* [Task brief]:
An exact transcription of the lines below, from the first through the one containing "I 8.132 7.149 15.995", is the only output wanted.

* [Records for this exercise]:
:::

Relaxed structures from a DFT study of an adlayer of atomic I on Si-terminated hexagonal MoSi2(10-11)

They can include metastable forms and reference structures, such as a clean host or a free molecule. Learned potentials proposed many of the starting structures, and made any amorphous part.

A slab (I9Mo18Si42), relaxed in rev-vdW-DF2 with the first 27 atoms held:
69
Lattice="10.3614 0 0 -1.1248 10.3002 0 0 0 22.5" pbc="T T F"
Si 4.466 0.665 6
Si 9.451 2.389 6.018
Si 7.545 4.098 6
Si 2.169 5.822 6.018
Si 0.262 7.532 6
Si 5.248 9.255 6.018
Si 1.502 1.751 6.596
Si 4.58 5.184 6.596
Si 7.659 8.617 6.596
Si 7.383 1.099 7.139
Mo 5.476 2.832 7.148
Si 0.1 4.532 7.139
Mo 8.555 6.265 7.148
Si 3.179 7.965 7.139
Mo 1.273 9.699 7.148
Mo 9.818 0.487 7.717
Mo 2.536 3.92 7.717
Mo 5.614 7.354 7.717
Si 3.408 1.566 8.296
Mo 8.417 3.292 8.287
Si 6.487 4.999 8.296
Mo 1.134 6.726 8.287
Si -0.796 8.433 8.296
Mo 4.213 10.159 8.287
Si 0.491 2.657 8.839
Si 3.57 6.09 8.839
Si 6.649 9.524 8.839
Si 7.544 7.233 9.337
Si 1.383 0.369 9.37
Si 6.361 2.1 9.414
Si 4.463 3.791 9.366
Si 9.468 5.538 9.409
Si 2.164 8.984 9.412
Si 8.751 1.443 10.035
Si 1.485 4.896 10.041
Si 4.537 8.346 10.041
Si 7.385 4.228 10.52
Mo 5.417 5.973 10.5
Mo 8.501 9.399 10.512
Si 4.303 0.805 10.617
Mo 2.38 2.518 10.556
Si 0.027 7.7 10.656
Mo 9.828 3.591 11.099
Mo 2.478 7.07 11.092
Mo 6.718 0.196 11.177
Mo 5.357 3.105 11.591
Mo 8.288 6.447 11.559
Mo 1.075 9.908 11.601
Si 0.13 1.167 11.814
Si 3.406 4.732 11.754
Si 6.418 8.137 11.763
Si 7.758 2.383 12.268
Si 0.271 5.906 12.376
Si 3.461 9.307 12.456
Si 4.414 7.027 12.618
Si 1.402 3.688 12.694
Si 6.621 4.996 12.8
Si 2.808 1.543 12.882
Si 7.364 10.175 13.065
Si 8.295 7.937 13.522
I 0.203 9.078 14.1
I 4.793 2.339 14.218
I 8.069 3.673 14.721
I 4.959 5.876 14.817
I 1.15 2.191 14.914
I 1.116 5.846 14.878
I 3.573 9.202 15.112
I 8.235 0.367 15.615
I 8.132 7.149 15.995

A slab (I9Mo18Si42), relaxed in rev-vdW-DF2 with the first 27 atoms held:
69
Lattice="10.3614 0 0 -1.1248 10.3002 0 0 0 22.5" pbc="T T F"
Si 4.466 0.665 6
Si 9.451 2.389 6.018
Si 7.545 4.098 6
Si 2.169 5.822 6.018
Si 0.262 7.532 6
Si 5.248 9.255 6.018
Si 1.502 1.751 6.596
Si 4.58 5.184 6.596
Si 7.659 8.617 6.596
Si 7.383 1.099 7.139
Mo 5.476 2.832 7.148
Si 0.1 4.532 7.139
Mo 8.555 6.265 7.148
Si 3.179 7.965 7.139
Mo 1.273 9.699 7.148
Mo 9.818 0.487 7.717
Mo 2.536 3.92 7.717
Mo 5.614 7.354 7.717
Si 3.408 1.566 8.296
Mo 8.417 3.292 8.287
Si 6.487 4.999 8.296
Mo 1.134 6.726 8.287
Si -0.796 8.433 8.296
Mo 4.213 10.159 8.287
Si 0.491 2.657 8.839
Si 3.57 6.09 8.839
Si 6.649 9.524 8.839
Si 7.551 7.229 9.329
Si 1.386 0.372 9.374
Si 6.356 2.097 9.394
Si 4.458 3.794 9.35
Si 9.47 5.522 9.43
Si 2.168 8.98 9.408
Si 8.792 1.436 10.036
Si 4.545 8.339 10.029
Si 1.491 4.891 10.06
Si 7.396 4.241 10.504
Mo 5.417 5.975 10.482
Mo 8.517 9.388 10.503
Si 4.301 0.796 10.589
Mo 2.358 2.516 10.569
Si 0.045 7.717 10.622
Mo 6.726 0.17 11.148
Mo 2.496 7.075 11.096
Mo 9.813 3.632 11.33
Mo 5.344 3.094 11.552
Mo 8.298 6.47 11.564
Mo 1.09 9.903 11.599
Si 3.416 4.734 11.76
Si 6.419 8.144 11.785
Si 0.14 1.127 11.855
Si 7.632 2.287 12.129
Si 0.352 6.014 12.351
Si 3.481 9.317 12.439
Si 4.435 7.037 12.635
Si 6.449 5.096 12.661
Si 1.534 3.707 12.784
Si 2.916 1.532 12.856
Si 7.381 10.212 13.088
Si 8.305 7.973 13.533
I 8.712 3.634 14.044
I 0.228 9.069 14.102
I 4.942 2.276 14.203
I 4.975 5.787 14.827
I 1.099 5.816 14.908
I 1.408 2.141 15.005
I 3.609 9.148 15.1
I 8.186 0.517 15.631
I 8.099 7.197 15.986
Relaxed crystal structures

Mn3Ni2PtAs3 (I-4m2), relaxed in r2SCAN:
{"group": "I-4m2", "cell": {"a": 4.015, "c": 17.546}, "sites": [["Pt", "2a", 0, 0, 0], ["Ni", "4e", 0, 0, 0.3291], ["As", "4f", 0, 0.5, 0.0924], ["As", "2d", 0, 0.5, 0.75], ["Mn", "4f", 0, 0.5, 0.9081], ["Mn", "2c", 0, 0.5, 0.25]]}

Mn3Ni2PdAs3 (I-4m2), relaxed in r2SCAN:
{"group": "I-4m2", "cell": {"a": 3.995, "c": 17.691}, "sites": [["Pd", "2a", 0, 0, 0], ["Ni", "4e", 0, 0, 0.3285], ["As", "4f", 0, 0.5, 0.0932], ["As", "2d", 0, 0.5, 0.75], ["Mn", "4f", 0, 0.5, 0.9081], ["Mn", "2c", 0, 0.5, 0.25]]}

Mn2NiCuAs2 (P-4m2), relaxed in r2SCAN:
{"group": "P-4m2", "cell": {"a": 4.022, "c": 5.77}, "sites": [["Cu", "1a", 0, 0, 0], ["Ni", "1c", 0.5, 0.5, 0.5], ["As", "2g", 0, 0.5, 0.2583], ["Mn", "2g", 0, 0.5, 0.7411]]}

Mn3Ni4As3 (I-4m2), relaxed in r2SCAN:
{"group": "I-4m2", "cell": {"a": 4.005, "c": 17.18}, "sites": [["Ni", "2a", 0, 0, 0], ["Ni", "2b", 0, 0, 0.5], ["Ni", "4e", 0, 0, 0.3307], ["As", "4f", 0, 0.5, 0.0849], ["As", "2d", 0, 0.5, 0.75], ["Mn", "4f", 0, 0.5, 0.9089], ["Mn", "2c", 0, 0.5, 0.25]]}

Mn3NiPd2As3 (Amm2), relaxed in r2SCAN:
{"group": "Amm2", "cell": {"a": 3.741, "b": 11.677, "c": 6.287}, "sites": [["Ni", "2a", 0, 0, 0.25], ["Pd", "4d", 0, 0.1347, 0.8808], ["Mn", "2b", 0.5, 0, 0.5774], ["Mn", "4e", 0.5, 0.2975, 0.7021], ["As", "4d", 0, 0.3429, 0.9858], ["As", "2b", 0.5, 0, 0.0176]]}

Mn3RhPd2As3 (Amm2), relaxed in r2SCAN:
{"group": "Amm2", "cell": {"a": 3.678, "b": 11.864, "c": 6.501}, "sites": [["Rh", "2a", 0, 0, 0.256], ["Pd", "4d", 0, 0.1469, 0.9006], ["Mn", "2b", 0.5, 0, 0.6071], ["Mn", "4e", 0.5, 0.3011, 0.7206], ["As", "4d", 0, 0.3469, 1.0148], ["As", "2b", 0.5, 0, 0.0027]]}

Mn3CoPd2As3 (Amm2), relaxed in r2SCAN:
{"group": "Amm2", "cell": {"a": 3.729, "b": 11.436, "c": 6.435}, "sites": [["Co", "2a", 0, 0, 0.25], ["Pd", "4d", 0, 0.1312, 0.8607], ["Mn", "2b", 0.5, 0, 0.5873], ["Mn", "4e", 0.5, 0.2919, 0.6869], ["As", "4d", 0, 0.3419, 0.9744], ["As", "2b", 0.5, 0, 0.0236]]}

Mn3Ni2PdAs3 (Amm2), relaxed in r2SCAN:
{"group": "Amm2", "cell": {"a": 3.73, "b": 10.812, "c": 6.483}, "sites": [["Pd", "2a", 0, 0, 0.255], ["Ni", "4d", 0, 0.1238, 0.8692], ["Mn", "2b", 0.5, 0, 0.5935], ["Mn", "4e", 0.5, 0.2959, 0.7078], ["As", "4d", 0, 0.3248, 0.0132], ["As", "2b", 0.5, 0, 0.9808]]}

Mn3Ni2PdAs3 (Imm2), relaxed in r2SCAN:
{"group": "Imm2", "cell": {"a": 4.016, "b": 12.042, "c": 5.845}, "sites": [["Pd", "2a", 0, 0, 0], ["Ni", "4d", 0, 0.3304, -0.0023], ["As", "4d", 0, 0.1736, 0.2597], ["As", "2b", 0, 0.5, 0.2259], ["Mn", "4d", 0, 0.1704, 0.7379], ["Mn", "2b", 0, 0.5, 0.7672]]}

Relaxed structures: TiMo

Hydrostatic pressure was applied to TiMo. The atoms and the lattice relaxed at each pressure.

TiMo (R-3m), unstable to distortion according to a learned potential, relaxed in r2SCAN (VASP):
{"group": "R-3m", "cell": {"a": 3.039, "c": 12.15}, "sites": [["Mo", "3b", 0, 0, 0.5], ["Ti", "3a", 0, 0, 0]]}

TiMo (R-3m), unstable to distortion according to a learned potential, relaxed in AM05 (VASP):
{"group": "R-3m", "cell": {"a": 2.99, "c": 12.14}, "sites": [["Mo", "3b", 0, 0, 0.5], ["Ti", "3a", 0, 0, 0]]}

TiMo (R-3m), unstable to distortion according to a learned potential, relaxed in PBE (CP2K):
{"group": "R-3m", "cell": {"a": 3.043, "c": 12.256}, "sites": [["Mo", "3b", 0, 0, 0.5], ["Ti", "3a", 0, 0, 0]]}

TiMo (R-3m), at 1.5 GPa, relaxed in r2SCAN (VASP):
{"group": "R-3m", "cell": {"a": 3.03, "c": 12.115}, "sites": [["Mo", "3b", 0, 0, 0.5], ["Ti", "3a", 0, 0, 0]]}

TiMo (R-3m), at 1.5 GPa, relaxed in PBEsol (GPAW):
{"group": "R-3m", "cell": {"a": 2.986, "c": 12.103}, "sites": [["Mo", "3b", 0, 0, 0.5], ["Ti", "3a", 0, 0, 0]]}

TiMo (R-3m), at 1.5 GPa, relaxed in AM05 (VASP):
{"group": "R-3m", "cell": {"a": 2.981, "c": 12.108}, "sites": [["Mo", "3b", 0, 0, 0.5], ["Ti", "3a", 0, 0, 0]]}

TiMo (R-3m), at 1.5 GPa, relaxed in PBE (CP2K):
{"group": "R-3m", "cell": {"a": 3.033, "c": 12.222}, "sites": [["Mo", "3b", 0, 0, 0.5], ["Ti", "3a", 0, 0, 0]]}

TiMo (R-3m), at 3 GPa, relaxed in r2SCAN (VASP):
{"group": "R-3m", "cell": {"a": 3.022, "c": 12.082}, "sites": [["Mo", "3b", 0, 0, 0.5], ["Ti", "3a", 0, 0, 0]]}

TiMo (R-3m), at 3 GPa, relaxed in PBEsol (GPAW):
{"group": "R-3m", "cell": {"a": 2.978, "c": 12.073}, "sites": [["Mo", "3b", 0, 0, 0.5], ["Ti", "3a", 0, 0, 0]]}

TiMo (R-3m), at 3 GPa, relaxed in AM05 (VASP):
{"group": "R-3m", "cell": {"a": 2.973, "c": 12.077}, "sites": [["Mo", "3b", 0, 0, 0.5], ["Ti", "3a", 0, 0, 0]]}

TiMo (R-3m), at 3 GPa, relaxed in PBE (CP2K):
{"group": "R-3m", "cell": {"a": 3.024, "c": 12.189}, "sites": [["Mo", "3b", 0, 0, 0.5], ["Ti", "3a", 0, 0, 0]]}

TiMo (R-3m), at 6 GPa, relaxed in r2SCAN (VASP):
{"group": "R-3m", "cell": {"a": 3.005, "c": 12.019}, "sites": [["Mo", "3b", 0, 0, 0.5], ["Ti", "3a", 0, 0, 0]]}

TiMo (R-3m), at 6 GPa, relaxed in AM05 (VASP):
{"group": "R-3m", "cell": {"a": 2.957, "c": 12.018}, "sites": [["Mo", "3b", 0, 0, 0.5], ["Ti", "3a", 0, 0, 0]]}

TiMo (R-3m), at 6 GPa, relaxed in PBE (CP2K):
{"group": "R-3m", "cell": {"a": 3.007, "c": 12.126}, "sites": [["Mo", "3b", 0, 0, 0.5], ["Ti", "3a", 0, 0, 0]]}
Relaxed structures: V(110) on ZrO2(001) (tetragonal zirconia structure)

The metal film is strained to fit the substrate, and the learned potential PET-MAD placed it. DFT then relaxed the substrate's upper half and the film's two nearest planes, with the rest of the film rigid.

The substrate's slab alone (40 O and 20 Zr atoms), relaxed in r2SCAN+rVV10:
60
Lattice="3.5935 3.5935 0 -7.187 10.7805 0 0 0 28.6385" pbc="T T F"
O -1.832 3.592 5.5
O 1.761 3.592 5.5
O -1.832 7.185 5.5
O -5.426 10.779 5.5
O -1.832 10.779 5.5
Zr -0.037 3.592 6.444
Zr 3.556 3.592 6.444
Zr -3.631 7.185 6.444
Zr -0.037 7.185 6.444
Zr -3.631 10.779 6.444
O -0.031 1.795 7.387
O -0.031 5.389 7.387
O -3.624 8.982 7.387
O -0.031 8.982 7.387
O -3.624 12.576 7.387
O -1.819 3.592 8.101
O 1.775 3.592 8.101
O -1.818 7.186 8.101
O -5.412 10.779 8.101
O -1.819 10.779 8.101
Zr -1.796 5.389 9.085
Zr 1.798 5.389 9.085
Zr -5.389 8.983 9.085
Zr -1.796 8.983 9.085
Zr -5.389 12.576 9.085
O 0 1.797 10.118
O -3.594 5.39 10.118
O 0 5.39 10.118
O -3.593 8.984 10.118
O -3.593 12.577 10.118
O -1.798 3.593 10.73
O 1.796 3.593 10.73
O -1.798 7.187 10.73
O -5.391 10.78 10.73
O -1.798 10.78 10.73
Zr -0.001 3.588 11.728
Zr -3.595 7.181 11.728
Zr -0.001 7.181 11.728
Zr -3.595 10.775 11.728
Zr -3.595 14.368 11.728
O -0.005 1.791 12.699
O -0.005 5.385 12.699
O -3.599 8.978 12.699
O -0.005 8.978 12.699
O -3.599 12.572 12.699
O -1.808 3.587 13.439
O 1.786 3.587 13.439
O -1.808 7.181 13.439
O -5.401 10.774 13.439
O -1.808 10.774 13.439
Zr 1.777 1.79 14.374
Zr -1.816 5.384 14.374
Zr 1.777 5.384 14.374
Zr -5.41 8.977 14.374
Zr -1.816 8.977 14.374
O -0.018 1.79 15.314
O -0.018 5.384 15.314
O -3.611 8.977 15.314
O -0.018 8.977 15.314
O -3.611 12.571 15.314

The strained film alone (40 V atoms), relaxed in r2SCAN+rVV10:
40
Lattice="3.5935 3.5935 0 -7.187 10.7805 0 0 0 28.6385" pbc="T T F"
V 1.403 2.905 17.779
V -0.753 4.342 17.779
V 2.122 5.42 17.779
V -2.909 5.78 17.779
V -0.034 6.858 17.779
V -2.19 8.295 17.779
V -4.346 9.733 17.779
V -1.472 10.811 17.779
V -6.502 11.17 17.779
V -3.628 12.248 17.779
V -0.035 2.365 19.704
V 2.84 3.443 19.704
V -2.191 3.803 19.704
V 0.684 4.881 19.704
V -1.472 6.318 19.704
V -3.628 7.755 19.704
V -0.754 8.833 19.704
V -5.785 9.193 19.704
V -2.91 10.271 19.704
V -5.066 11.708 19.704
V 1.402 2.904 21.742
V -0.754 4.342 21.742
V 2.121 5.42 21.742
V -2.91 5.779 21.742
V -0.035 6.857 21.742
V -2.191 8.294 21.742
V -4.347 9.732 21.742
V -1.472 10.81 21.742
V -6.503 11.169 21.742
V -3.629 12.247 21.742
V -0.035 2.365 23.846
V 2.84 3.443 23.846
V -2.191 3.803 23.846
V 0.684 4.881 23.846
V -1.472 6.318 23.846
V -3.629 7.755 23.846
V -0.754 8.833 23.846
V -5.785 9.193 23.846
V -2.91 10.271 23.846
V -5.066 11.708 23.846

Relaxed structures: NbIrZn

In NbIrZn, every Zn atom was replaced by Li, Ga or In. Each began in the structure of NbIrZn, and the atoms and the lattice relaxed within its symmetry.

NbIrZn (P-62m), relaxed in SG4 (VASP):
{"group": "P-62m", "cell": {"a": 7.381, "c": 2.857}, "sites": [["Ir", "1a", 0, 0, 0], ["Ir", "2d", "1/3", "2/3", 0.5], ["Nb", "3f", 0, 0.6331, 0], ["Zn", "3g", 0, 0.2962, 0.5]]}

NbIrZn (P-62m), relaxed in MS2 (VASP):
{"group": "P-62m", "cell": {"a": 7.379, "c": 2.861}, "sites": [["Ir", "1a", 0, 0, 0], ["Ir", "2d", "1/3", "2/3", 0.5], ["Nb", "3f", 0, 0.6326, 0], ["Zn", "3g", 0, 0.2947, 0.5]]}

NbIrLi (P-62m), unstable to distortion according to a learned potential, relaxed in PBEsol (our DFT code):
{"group": "P-62m", "cell": {"a": 7.321, "c": 2.804}, "sites": [["Ir", "1a", 0, 0, 0], ["Ir", "2d", "1/3", "2/3", 0.5], ["Li", "3g", 0, 0.2981, 0.5], ["Nb", "3f", 0, 0.6372, 0]]}

NbIrLi (P-62m), unstable to distortion according to a learned potential, relaxed in SG4 (VASP):
{"group": "P-62m", "cell": {"a": 7.321, "c": 2.802}, "sites": [["Ir", "1a", 0, 0, 0], ["Ir", "2d", "1/3", "2/3", 0.5], ["Li", "3g", 0, 0.2983, 0.5], ["Nb", "3f", 0, 0.637, 0]]}

NbIrLi (P-62m), unstable to distortion according to a learned potential, relaxed in MS2 (VASP):
{"group": "P-62m", "cell": {"a": 7.319, "c": 2.808}, "sites": [["Ir", "1a", 0, 0, 0], ["Ir", "2d", "1/3", "2/3", 0.5], ["Li", "3g", 0, 0.2973, 0.5], ["Nb", "3f", 0, 0.6368, 0]]}

NbIrGa (P-62m), relaxed in PBEsol (our DFT code):
{"group": "P-62m", "cell": {"a": 7.398, "c": 2.89}, "sites": [["Ga", "3g", 0, 0.2956, 0.5], ["Ir", "1a", 0, 0, 0], ["Ir", "2d", "1/3", "2/3", 0.5], ["Nb", "3f", 0, 0.6334, 0]]}

NbIrGa (P-62m), relaxed in SG4 (VASP):
{"group": "P-62m", "cell": {"a": 7.398, "c": 2.889}, "sites": [["Ga", "3g", 0, 0.2955, 0.5], ["Ir", "1a", 0, 0, 0], ["Ir", "2d", "1/3", "2/3", 0.5], ["Nb", "3f", 0, 0.6333, 0]]}

NbIrGa (P-62m), relaxed in MS2 (VASP):
{"group": "P-62m", "cell": {"a": 7.388, "c": 2.897}, "sites": [["Ga", "3g", 0, 0.2948, 0.5], ["Ir", "1a", 0, 0, 0], ["Ir", "2d", "1/3", "2/3", 0.5], ["Nb", "3f", 0, 0.6329, 0]]}

NbIrIn (P-62m), relaxed in SG4 (VASP):
{"group": "P-62m", "cell": {"a": 7.708, "c": 2.952}, "sites": [["In", "3g", 0, 0.2957, 0.5], ["Ir", "1a", 0, 0, 0], ["Ir", "2d", "1/3", "2/3", 0.5], ["Nb", "3f", 0, 0.6305, 0]]}

NbIrIn (P-62m), relaxed in MS2 (VASP):
{"group": "P-62m", "cell": {"a": 7.715, "c": 2.956}, "sites": [["In", "3g", 0, 0.2956, 0.5], ["Ir", "1a", 0, 0, 0], ["Ir", "2d", "1/3", "2/3", 0.5], ["Nb", "3f", 0, 0.6305, 0]]}

NbIrLi (P-62m), held on the lattice of NbIrZn, relaxed in r2SCAN (our DFT code):
{"group": "P-62m", "cell": {"a": 7.397, "c": 2.893}, "sites": [["Ir", "1a", 0, 0, 0], ["Ir", "2d", "1/3", "2/3", 0.5], ["Li", "3g", 0, 0.2945, 0.5], ["Nb", "3f", 0, 0.6348, 0]]}

NbIrLi (P-62m), held on the lattice of NbIrZn, relaxed in PBEsol (our DFT code):
{"group": "P-62m", "cell": {"a": 7.376, "c": 2.858}, "sites": [["Ir", "1a", 0, 0, 0], ["Ir", "2d", "1/3", "2/3", 0.5], ["Li", "3g", 0, 0.2961, 0.5], ["Nb", "3f", 0, 0.6355, 0]]}

NbIrLi (P-62m), held on the lattice of NbIrZn, relaxed in SG4 (VASP):
{"group": "P-62m", "cell": {"a": 7.381, "c": 2.856}, "sites": [["Ir", "1a", 0, 0, 0], ["Ir", "2d", "1/3", "2/3", 0.5], ["Li", "3g", 0, 0.2962, 0.5], ["Nb", "3f", 0, 0.6353, 0]]}

NbIrLi (P-62m), held on the lattice of NbIrZn, relaxed in MS2 (VASP):
{"group": "P-62m", "cell": {"a": 7.379, "c": 2.861}, "sites": [["Ir", "1a", 0, 0, 0], ["Ir", "2d", "1/3", "2/3", 0.5], ["Li", "3g", 0, 0.2955, 0.5], ["Nb", "3f", 0, 0.6352, 0]]}
Relaxed structures: Fm-3m PbS(100) on P4/nmm LaSF(001)

1 cell of PbS(100) on 1 of LaSF(001), with [01-1] along [100]; the film is strained by −3.9% and −3.9% in the plane and +1.2% along its normal. The learned potential PET-MAD placed the film on the substrate, for up to three pairs of terminations. DFT then relaxed up to 6 Å on each side of the interface, with the rest of the substrate held and the rest of the film rigid, and the same atoms of each slab alone.

The strained slab of Fm-3m PbS(100) alone (8 Pb and 8 S atoms), relaxed in r2SCAN+rVV10:
16
Lattice="4.0386 0 0 0 4.0386 0 0 0 34.56" pbc="T T F"
Pb 4.015 2.041 6.738
S 1.996 0.022 6.906
S 4.016 2.042 9.557
Pb 1.997 0.023 9.69
S 1.991 0.022 12.768
Pb 4.011 2.041 12.768
Pb 1.991 0.022 15.776
S 4.011 2.041 15.776
S 1.991 0.022 18.784
Pb 4.011 2.041 18.784
Pb 1.991 0.022 21.791
S 4.011 2.041 21.791
Pb 4.015 2.042 24.9
S 1.997 0.022 24.994
S 4.014 2.04 27.703
Pb 1.994 0.017 27.834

:::

* [Output below]:
Relaxed structures from a DFT study of an adlayer of atomic I on Si-terminated hexagonal MoSi2(10-11)

They can include metastable forms and reference structures, such as a clean host or a free molecule. Learned potentials proposed many of the starting structures, and made any amorphous part.

A slab (I9Mo18Si42), relaxed in rev-vdW-DF2 with the first 27 atoms held:
69
Lattice="10.3614 0 0 -1.1248 10.3002 0 0 0 22.5" pbc="T T F"
Si 4.466 0.665 6
Si 9.451 2.389 6.018
Si 7.545 4.098 6
Si 2.169 5.822 6.018
Si 0.262 7.532 6
Si 5.248 9.255 6.018
Si 1.502 1.751 6.596
Si 4.58 5.184 6.596
Si 7.659 8.617 6.596
Si 7.383 1.099 7.139
Mo 5.476 2.832 7.148
Si 0.1 4.532 7.139
Mo 8.555 6.265 7.148
Si 3.179 7.965 7.139
Mo 1.273 9.699 7.148
Mo 9.818 0.487 7.717
Mo 2.536 3.92 7.717
Mo 5.614 7.354 7.717
Si 3.408 1.566 8.296
Mo 8.417 3.292 8.287
Si 6.487 4.999 8.296
Mo 1.134 6.726 8.287
Si -0.796 8.433 8.296
Mo 4.213 10.159 8.287
Si 0.491 2.657 8.839
Si 3.57 6.09 8.839
Si 6.649 9.524 8.839
Si 7.544 7.233 9.337
Si 1.383 0.369 9.37
Si 6.361 2.1 9.414
Si 4.463 3.791 9.366
Si 9.468 5.538 9.409
Si 2.164 8.984 9.412
Si 8.751 1.443 10.035
Si 1.485 4.896 10.041
Si 4.537 8.346 10.041
Si 7.385 4.228 10.52
Mo 5.417 5.973 10.5
Mo 8.501 9.399 10.512
Si 4.303 0.805 10.617
Mo 2.38 2.518 10.556
Si 0.027 7.7 10.656
Mo 9.828 3.591 11.099
Mo 2.478 7.07 11.092
Mo 6.718 0.196 11.177
Mo 5.357 3.105 11.591
Mo 8.288 6.447 11.559
Mo 1.075 9.908 11.601
Si 0.13 1.167 11.814
Si 3.406 4.732 11.754
Si 6.418 8.137 11.763
Si 7.758 2.383 12.268
Si 0.271 5.906 12.376
Si 3.461 9.307 12.456
Si 4.414 7.027 12.618
Si 1.402 3.688 12.694
Si 6.621 4.996 12.8
Si 2.808 1.543 12.882
Si 7.364 10.175 13.065
Si 8.295 7.937 13.522
I 0.203 9.078 14.1
I 4.793 2.339 14.218
I 8.069 3.673 14.721
I 4.959 5.876 14.817
I 1.15 2.191 14.914
I 1.116 5.846 14.878
I 3.573 9.202 15.112
I 8.235 0.367 15.615
I 8.132 7.149 15.995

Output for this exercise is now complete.